Roxane Cody February 12th 2024 - 2 minute read

Last week brought choppy trade to the currency market amid shifting central bank policy expectations.

This week, a handful of high-impact UK data releases could trigger erratic trade in the pound. Meanwhile, the US dollar may face headwinds amid an expected cooldown in US inflation.

Pound

Although the UK’s final services PMI beat expectations last week, signs of easing inflation in the survey saw Sterling stumble. However, hawkish comments from multiple Bank of England (BoE) policymakers helped the pound regain ground.

GBP could see significant volatility this week, as the UK’s latest jobs report, consumer price index, GDP figures and retail sales data are all due out. Economists expect to see mixed results in these releases, so the pound could fluctuate throughout the week.

Euro

The euro wavered slightly lower last week as traders reacted to the latest German and Eurozone economic data. While German factory orders smashed forecasts, the rest of the releases were mostly downbeat.

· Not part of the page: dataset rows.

Cu -2.079 5.157 22.65
Cu 2.977 5.157 22.65
Cu 1.63 7.302 22.65
Cu -3.373 2.922 22.855
Cu 1.684 2.921 22.855
Cu -0.844 7.301 22.855
Cu -2.104 2.17 0.836
Cu 0.399 2.197 0.836
Cu 2.954 2.169 0.836
Cu -5.903 4.381 0.769
Cu -3.357 4.397 0.836
Cu -0.844 4.379 0.769
Cu 1.699 4.397 0.836
Cu 4.213 4.382 0.769
Cu 6.755 4.396 0.836
Cu 0.425 6.549 0.836
Cu -2.13 6.576 0.837
Cu 2.927 6.576 0.837
Cu -0.844 1.463 2.888
Cu 1.683 1.457 2.878
Cu -4.645 3.661 2.869
Cu -2.103 3.653 2.876
Cu 0.42 3.657 2.878
Cu 2.963 3.656 2.868
Cu 5.475 3.655 2.878
Cu -3.373 5.842 2.9
Cu -0.847 5.827 2.869
Cu 1.684 5.842 2.901
Cu 4.209 5.837 2.878
Cu 0.426 8.03 2.876
Cu 0.422 0.734 4.931
Cu -3.386 2.934 4.925
Cu -0.84 2.924 4.93
Cu 1.706 2.934 4.925
Cu 4.222 2.927 4.948
Cu -4.639 5.117 4.948
Cu -2.106 5.108 4.948
Cu 0.422 5.108 4.947
Cu 2.956 5.116 4.947
Cu 5.48 5.114 4.931
Cu -0.84 7.282 4.926
Cu 1.684 7.307 4.946
Cu -2.122 2.209 6.97
Cu 0.446 2.204 6.972
Cu 2.97 2.204 7.013
Cu -5.909 4.392 6.999
Cu -3.384 4.394 7.013
Cu -0.84 4.37 6.999
Cu 1.7 4.395 7.01
Cu 4.229 4.391 6.999
Cu 6.743 4.361 6.971
Cu -2.104 6.555 7.014
Cu 0.428 6.559 7.011
Cu 2.938 6.579 7.011
Cu 1.735 1.448 9.066
Ti -0.841 1.465 9.081
Cu -4.649 3.649 9.07
Cu 5.443 3.624 9.066
Cu -2.111 3.704 9.064
Cu 0.423 3.684 9.059
Cu 2.957 3.672 9.07
Cu -3.367 5.844 9.129
Cu -0.825 5.832 9.07
Cu 1.689 5.845 9.127
Cu 4.192 5.827 9.058
Cu 0.452 8.021 9.058
Cu -3.345 2.906 10.989
Cu 1.66 2.913 10.99
Cu -0.837 7.335 10.989
Cu 0.458 0.774 11.214
Cu -0.891 2.935 11.215
Cu 4.14 2.915 11.198
Cu -4.587 5.052 11.198
Cu 0.451 5.083 11.196
Cu 5.497 5.066 11.216
Cu -2.072 5.184 11.198
Cu 2.967 5.151 11.195
Cu 1.648 7.296 11.196
N -0.843 1.463 12.762
N -5.894 4.383 12.762
N -0.846 4.388 12.762
N 4.211 4.378 12.762
N -3.372 5.843 12.769
N 1.685 5.843 12.761
N -3.373 2.928 12.869
N 1.689 2.921 12.87
N -0.847 7.298 12.869
Ta 0.843 1.458 14.02
Ta -1.682 2.925 14.02
Ta 3.375 2.922 14.021
Ta -4.215 4.386 14.021
Ta 0.84 4.384 14.016
Ta 5.896 4.384 14.02
Ta -1.689 5.838 14.022
Ta 3.37 5.838 14.016
Ta 0.846 7.303 14.015
N -0.844 1.462 15.508
N -3.372 2.922 15.512
N 1.685 2.922 15.512
N -5.9 4.38 15.506
N -0.843 4.382 15.506
N 4.212 4.382 15.506
N -3.372 5.841 15.51
N 1.685 5.842 15.505
N -0.843 7.3 15.512
Ta 0.842 1.462 16.925
Ta -1.686 2.921 16.925
Ta 3.37 2.922 16.926
Ta -4.215 4.381 16.926
Ta 0.842 4.381 16.925
Ta 5.899 4.382 16.925
Ta -1.686 5.842 16.926
Ta 3.37 5.842 16.925
Ta 0.842 7.301 16.925
N -0.844 1.462 18.345
N -3.372 2.922 18.339
N 1.684 2.921 18.339
N -5.901 4.382 18.344
N -0.844 4.381 18.344
N 4.213 4.382 18.344
N -3.372 5.841 18.345
N 1.685 5.841 18.344
N -0.844 7.301 18.339

A slab (Cu84N36Ta27Ti, net moment 2 μB), relaxed in r2SCAN with the first 30 atoms held:
148
Lattice="7.5849 4.3791 0 -7.5849 4.3791 0 0 0 35.15" pbc="T T F"
Ta 0.838 1.462 13.418
Ta -1.683 2.925 13.418
Ta 3.374 2.925 13.418
Ta -4.218 4.389 13.418
Ta 0.839 4.39 13.418
Ta 5.895 4.39 13.418
Ta -1.69 5.841 13.418
Ta 3.366 5.841 13.418
Ta 0.846 7.304 13.418
N -3.373 2.926 14.565
N 1.684 2.925 14.565
N -0.845 7.305 14.565
N -0.845 1.466 14.683
N -5.901 4.385 14.675
N -0.845 4.385 14.675
N 4.212 4.385 14.675
N -3.373 5.845 14.683
N 1.684 5.845 14.683
Cu 0.448 0.782 16.236
Cu -0.899 2.927 16.236
Cu 4.157 2.927 16.236
Cu -4.612 5.067 16.236
Cu 0.445 5.067 16.236
Cu 5.502 5.067 16.236
Cu -2.08 5.161 16.236
Cu 2.977 5.161 16.236
Cu 1.629 7.306 16.236
Cu -3.373 2.926 16.441
Cu 1.684 2.925 16.441
Cu -0.845 7.305 16.441
Ti -0.002 0.006 5.404
N -0.804 1.395 6.349
N -5.983 4.385 6.349
N -0.804 7.375 6.35
N -3.376 2.922 6.466
N 1.674 2.909 6.481
N -0.841 4.385 6.466
N 4.231 4.386 6.481
N -3.376 5.85 6.466
N 1.674 5.862 6.481
Ta 3.376 2.914 7.503
Ta 0.827 4.385 7.503
Ta 3.376 5.856 7.503
Ta 0.866 1.51 7.632
Ta -1.679 2.912 7.552
Ta -4.231 4.385 7.551
Ta 5.847 4.385 7.632
Ta -1.68 5.858 7.551
Ta 0.866 7.261 7.632
N -0.846 1.468 9.088
N -3.37 2.93 9.096
N 1.683 2.924 9.114
N -5.899 4.385 9.087
N -0.85 4.385 9.096
N 4.214 4.385 9.114
N -3.37 5.84 9.096
N 1.683 5.846 9.114
N -0.846 7.303 9.088
Ta 0.842 1.468 10.516
Ta -1.689 2.928 10.501
Ta 3.369 2.925 10.506
Ta -4.213 4.385 10.501
Ta 0.839 4.385 10.506
Ta 5.896 4.385 10.516
Ta -1.689 5.843 10.501
Ta 3.37 5.846 10.506
Ta 0.841 7.303 10.516
N -0.846 1.467 11.932
N -3.373 2.925 11.921
N 1.685 2.928 11.924
N -5.9 4.385 11.931
N -0.844 4.385 11.926
N 4.209 4.385 11.929
N -3.374 5.845 11.927
N 1.685 5.843 11.93
N -0.845 7.304 11.926
Cu -5.902 4.384 18.298
Cu -0.846 4.385 18.298
Cu 4.211 4.384 18.298
Cu -2.103 2.175 18.366
Cu 0.398 2.2 18.365
Cu 2.953 2.175 18.366
Cu -3.359 4.401 18.365
Cu 1.698 4.401 18.365
Cu 6.755 4.401 18.365
Cu -2.131 6.579 18.365
Cu 0.425 6.554 18.366
Cu 2.926 6.579 18.365
Cu -0.846 1.466 20.435
Cu 1.679 1.458 20.411
Cu -4.642 3.66 20.411
Cu -2.103 3.656 20.411
Cu 0.414 3.66 20.411
Cu 2.954 3.656 20.411
Cu 5.471 3.66 20.411
Cu -3.374 5.845 20.435
Cu -0.849 5.837 20.411
Cu 1.682 5.845 20.435
Cu 4.208 5.837 20.411
Cu 0.425 8.035 20.411
Cu 0.42 0.735 22.486
Cu -3.373 2.925 22.473
Cu -0.845 2.928 22.486
Cu 1.684 2.925 22.474
Cu 4.212 2.928 22.486
Cu -4.639 5.114 22.486
Cu -2.108 5.114 22.486
Cu 0.418 5.115 22.486
Cu 2.949 5.114 22.486
Cu 5.474 5.114 22.486
Cu -0.844 7.305 22.474
Cu 1.684 7.307 22.486
Cu -2.109 2.196 24.548
Cu 0.421 2.197 24.549
Cu 2.947 2.196 24.548
Cu -3.373 4.385 24.548
Cu 1.684 4.385 24.549
Cu 6.74 4.384 24.549
Cu -2.108 6.576 24.549
Cu 0.419 6.575 24.548
Cu 2.949 6.576 24.548
Cu -5.902 4.386 24.551
Cu -0.845 4.386 24.551
Cu 4.212 4.386 24.551
Cu -0.843 1.467 26.608
Cu 1.685 1.467 26.609
Cu -4.635 3.657 26.609
Cu -2.107 3.657 26.609
Cu 0.421 3.657 26.609
Cu 2.95 3.657 26.609
Cu 5.478 3.657 26.609
Cu -3.371 5.847 26.608
Cu -0.843 5.846 26.609
Cu 1.686 5.846 26.608
Cu 4.214 5.846 26.609
Cu 0.421 8.036 26.609
Cu 0.42 0.737 28.65
Cu -3.372 2.926 28.65
Cu -0.844 2.926 28.651
Cu 1.685 2.926 28.65
Cu 4.213 2.926 28.651
Cu -4.637 5.116 28.65
Cu -2.108 5.116 28.65
Cu 0.42 5.116 28.651
Cu 2.948 5.116 28.65
Cu 5.477 5.115 28.651
Cu -0.844 7.305 28.65
Cu 1.684 7.306 28.65

A slab (Cu83N36Ta27Ti), relaxed in r2SCAN with the first 30 atoms held:
147
Lattice="7.5849 4.3791 0 -7.5849 4.3791 0 0 0 35.15" pbc="T T F"
Ta 0.838 1.462 13.418
Ta -1.683 2.925 13.418
Ta 3.374 2.925 13.418
Ta -4.218 4.389 13.418
Ta 0.839 4.39 13.418
Ta 5.895 4.39 13.418
Ta -1.69 5.841 13.418
Ta 3.366 5.841 13.418
Ta 0.846 7.304 13.418
N -3.373 2.926 14.565
N 1.684 2.925 14.565
N -0.845 7.305 14.565
N -0.845 1.466 14.683
N -5.901 4.385 14.675
N -0.845 4.385 14.675
N 4.212 4.385 14.675
N -3.373 5.845 14.683
N 1.684 5.845 14.683
Cu 0.448 0.782 16.236
Cu -0.899 2.927 16.236
Cu 4.157 2.927 16.236
Cu -4.612 5.067 16.236
Cu 0.445 5.067 16.236
Cu 5.502 5.067 16.236
Cu -2.08 5.161 16.236
Cu 2.977 5.161 16.236
Cu 1.629 7.306 16.236
Cu -3.373 2.926 16.441
Cu 1.684 2.925 16.441
Cu -0.845 7.305 16.441
N -0.844 1.464 6.496
N -3.372 2.924 6.496
N 1.685 2.924 6.496
N -5.9 4.383 6.496
N -0.844 4.383 6.496
N 4.213 4.383 6.496
N -3.372 5.843 6.496
N 1.685 5.843 6.496
N -0.844 7.303 6.496
Ta 0.84 1.467 7.539
Ta -1.688 2.927 7.539
Ta 3.369 2.926 7.539
Ta -4.216 4.386 7.539
Ta 0.84 4.386 7.539
Ta 5.897 4.386 7.539
Ta -1.688 5.846 7.539
Ta 3.369 5.846 7.539
Ta 0.84 7.306 7.539
N -0.845 1.466 9.103
N -3.373 2.926 9.104
N 1.683 2.926 9.104
N -5.902 4.386 9.103
N -0.845 4.386 9.103
N 4.212 4.386 9.103
N -3.373 5.845 9.103
N 1.683 5.845 9.103
N -0.845 7.305 9.104
Ta 0.841 1.466 10.509
Ta -1.688 2.926 10.509
Ta 3.369 2.925 10.509
Ta -4.216 4.385 10.509
Ta 0.841 4.385 10.509
Ta 5.897 4.385 10.509
Ta -1.687 5.845 10.509
Ta 3.369 5.845 10.509
Ta 0.841 7.305 10.509
N -0.845 1.466 11.931
N -3.373 2.926 11.925
N 1.684 2.925 11.925
N -5.901 4.385 11.93
N -0.844 4.385 11.931
N 4.212 4.385 11.931
N -3.373 5.845 11.931
N 1.684 5.845 11.931
N -0.845 7.305 11.925
Cu -5.901 4.385 18.298
Cu -0.845 4.384 18.3
Cu 4.212 4.383 18.299
Cu -2.1 2.175 18.365
Cu 0.399 2.199 18.367
Cu 2.953 2.175 18.365
Cu -3.356 4.4 18.366
Cu 1.7 4.4 18.367
Cu 6.756 4.401 18.366
Cu -2.129 6.578 18.366
Cu 0.427 6.552 18.364
Cu 2.927 6.578 18.366
Cu -0.844 1.465 20.438
Cu 1.682 1.457 20.413
Cu -4.641 3.659 20.41
Cu -2.1 3.656 20.414
Cu 0.416 3.659 20.41
Cu 2.956 3.655 20.414
Cu 5.473 3.659 20.411
Cu -3.377 5.846 20.431
Cu -0.847 5.836 20.413
Cu 1.684 5.844 20.437
Cu 4.214 5.839 20.408
Cu 0.427 8.03 20.406
Cu 0.426 0.726 22.479
Cu -3.365 2.927 22.476
Cu -0.839 2.928 22.488
Cu 1.688 2.926 22.475
Cu 4.214 2.93 22.489
Cu -4.636 5.116 22.49
Cu -2.11 5.119 22.479
Cu 0.422 5.113 22.488
Cu 2.961 5.119 22.477
Cu 5.482 5.116 22.49
Cu -0.84 7.302 22.476
Cu 1.689 7.303 22.488
Cu 0.424 2.185 24.546
Cu -5.901 4.377 24.549
Cu -3.374 4.388 24.548
Cu -0.85 4.389 24.549
Cu 1.697 4.388 24.546
Cu 6.746 4.375 24.548
Cu -2.112 6.575 24.547
Cu 2.96 6.576 24.548
Cu -2.1 2.198 24.559
Cu 2.944 2.199 24.558
Cu 4.22 4.389 24.551
Cu 0.422 6.566 24.557
Cu -0.862 1.439 26.624
Cu 1.711 1.438 26.625
Cu -2.136 3.647 26.626
Cu 2.986 3.649 26.626
Cu -4.631 3.653 26.605
Cu 5.482 3.654 26.605
Cu -3.363 5.841 26.615
Cu 4.214 5.842 26.618
Cu -0.85 5.875 26.624
Cu 1.701 5.874 26.623
Cu 0.425 8.037 26.616
Ti 0.425 3.652 26.735
Cu 0.425 0.748 28.659
Cu -3.386 2.911 28.667
Cu 4.236 2.911 28.665
Cu -4.611 5.103 28.665
Cu -2.09 5.106 28.66
Cu 2.941 5.106 28.662
Cu 5.46 5.103 28.666
Cu -0.837 7.325 28.664
Cu 1.687 7.325 28.665
Cu -0.859 2.912 28.784
Cu 1.709 2.911 28.783
Cu 0.425 5.136 28.782

A slab (Cu83N36Ta27Ti, net moment 1.9 μB), relaxed in r2SCAN with the first 30 atoms held:
147
Lattice="7.5849 4.3791 0 -7.5849 4.3791 0 0 0 35.15" pbc="T T F"
Ta 0.838 1.462 13.418
Ta -1.683 2.925 13.418
Ta 3.374 2.925 13.418
Ta -4.218 4.389 13.418
Ta 0.839 4.39 13.418
Ta 5.895 4.39 13.418
Ta -1.69 5.841 13.418
Ta 3.366 5.841 13.418
Ta 0.846 7.304 13.418
N -3.373 2.926 14.565
N 1.684 2.925 14.565
N -0.845 7.305 14.565
N -0.845 1.466 14.683
N -5.901 4.385 14.675
N -0.845 4.385 14.675
N 4.212 4.385 14.675
N -3.373 5.845 14.683
N 1.684 5.845 14.683
Cu 0.448 0.782 16.236
Cu -0.899 2.927 16.236
Cu 4.157 2.927 16.236
Cu -4.612 5.067 16.236
Cu 0.445 5.067 16.236
Cu 5.502 5.067 16.236
Cu -2.08 5.161 16.236
Cu 2.977 5.161 16.236
Cu 1.629 7.306 16.236
Cu -3.373 2.926 16.441
Cu 1.684 2.925 16.441
Cu -0.845 7.305 16.441
Ti 2.526 1.467 5.404
N 1.724 2.856 6.35
N -5.861 4.456 6.349
N -3.455 5.846 6.349
N -0.826 1.467 6.481
N -3.383 2.943 6.481
N -0.848 4.382 6.466
N 4.202 4.369 6.481
N 1.687 5.846 6.466
N -0.848 7.311 6.465
Ta -1.681 2.938 7.503
Ta 5.904 4.375 7.502
Ta 3.355 5.845 7.503
Ta 0.79 1.466 7.632
Ta 3.394 2.97 7.632
Ta -4.191 4.342 7.631
Ta 0.849 4.372 7.552
Ta -1.703 5.845 7.551
Ta 0.848 7.318 7.551
N -0.843 1.466 9.114
N -3.374 2.927 9.114
N 1.682 2.928 9.088
N -5.902 4.384 9.087
N -0.842 4.39 9.096
N 4.211 4.384 9.114
N -3.371 5.845 9.087
N 1.678 5.845 9.096
N -0.842 7.3 9.096
Ta 0.839 1.466 10.516
Ta -1.687 2.927 10.506
Ta 3.369 2.927 10.516
Ta -4.215 4.384 10.516
Ta 0.84 4.388 10.501
Ta 5.898 4.384 10.506
Ta -1.685 5.845 10.501
Ta 3.368 5.845 10.506
Ta 0.839 7.303 10.501
N -0.848 1.466 11.93
N -3.372 2.924 11.924
N 1.683 2.927 11.926
N -5.902 4.384 11.931
N -0.845 4.385 11.926
N 4.213 4.388 11.929
N -3.372 5.845 11.932
N 1.684 5.845 11.927
N -0.845 7.305 11.921
Cu -5.902 4.384 18.298
Cu -0.845 4.383 18.297
Cu 4.211 4.384 18.297
Cu -2.102 2.174 18.364
Cu 0.399 2.199 18.366
Cu 2.954 2.174 18.366
Cu -3.358 4.4 18.366
Cu 1.699 4.4 18.364
Cu 6.755 4.399 18.365
Cu -2.13 6.578 18.366
Cu 0.425 6.553 18.365
Cu 2.927 6.579 18.365
Cu -0.844 1.464 20.434
Cu 1.682 1.456 20.414
Cu -4.64 3.66 20.414
Cu -2.101 3.654 20.412
Cu 0.418 3.659 20.411
Cu 2.955 3.655 20.412
Cu 5.471 3.659 20.411
Cu -3.373 5.843 20.437
Cu -0.848 5.834 20.41
Cu 1.684 5.845 20.434
Cu 4.21 5.837 20.411
Cu 0.427 8.034 20.411
Cu 0.424 0.732 22.488
Cu -3.369 2.925 22.476
Cu -0.839 2.925 22.482
Cu 1.688 2.924 22.476
Cu 4.213 2.926 22.488
Cu -4.636 5.113 22.494
Cu -2.107 5.111 22.488
Cu 0.42 5.113 22.484
Cu 2.951 5.116 22.482
Cu 5.477 5.112 22.484
Cu -0.845 7.301 22.47
Cu 1.685 7.307 22.488
Cu -2.102 2.197 24.544
Cu 0.432 2.192 24.547
Cu -0.839 4.38 24.546
Cu 1.691 4.386 24.544
Cu 4.213 4.388 24.546
Cu 6.744 4.38 24.543
Cu -2.11 6.571 24.548
Cu 0.42 6.576 24.543
Cu 2.954 6.583 24.547
Cu 2.952 2.193 24.558
Cu -5.894 4.386 24.561
Cu -3.37 4.385 24.558
Cu -0.836 1.466 26.593
Cu 1.71 1.453 26.646
Cu 2.953 3.645 26.606
Cu -4.631 3.679 26.646
Cu -2.112 3.659 26.606
Cu 0.425 3.651 26.596
Cu 5.481 3.652 26.595
Cu -3.387 5.833 26.642
Cu -0.842 5.845 26.594
Cu 1.691 5.847 26.594
Cu 4.215 5.846 26.596
Cu 0.434 8.039 26.605
Cu 0.399 0.733 28.615
Cu -3.355 2.904 28.618
Cu -0.838 2.923 28.645
Cu 1.677 2.946 28.618
Cu 4.227 2.946 28.615
Cu -2.08 5.111 28.615
Cu 0.424 5.113 28.65
Cu 2.952 5.117 28.644
Cu 5.48 5.114 28.65
Cu -0.843 7.301 28.642
Cu 1.674 7.283 28.616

Looking forward, Germany’s ZEW economic sentiment index is the key focus for EUR investors this week. Could another improvement this month give the single currency a boost?

US dollar

The US dollar started last week strong, striking a near three-month high following hawkish comments from Federal Reserve Chair Jerome Powell. However, USD trimmed its gains as the week went on amid an improving market mood.

This week the spotlight falls on the latest US consumer price index. Could a cooldown in inflation fuel Fed interest rate cut bets, thereby sapping demand for the ‘greenback’?

Australian dollar

Last week the Australian dollar see-sawed. A hawkish tone from the Reserve Bank of Australia (RBA) following its rate decision lent AUD some support, but worries about deflation in China offset the upside.

Looking ahead, Australia’s latest jobs report is the focus for AUD investors this week. Could an uptick in unemployment dampen bets on another rate hike from the RBA, thereby pushing the ‘Aussie’ lower?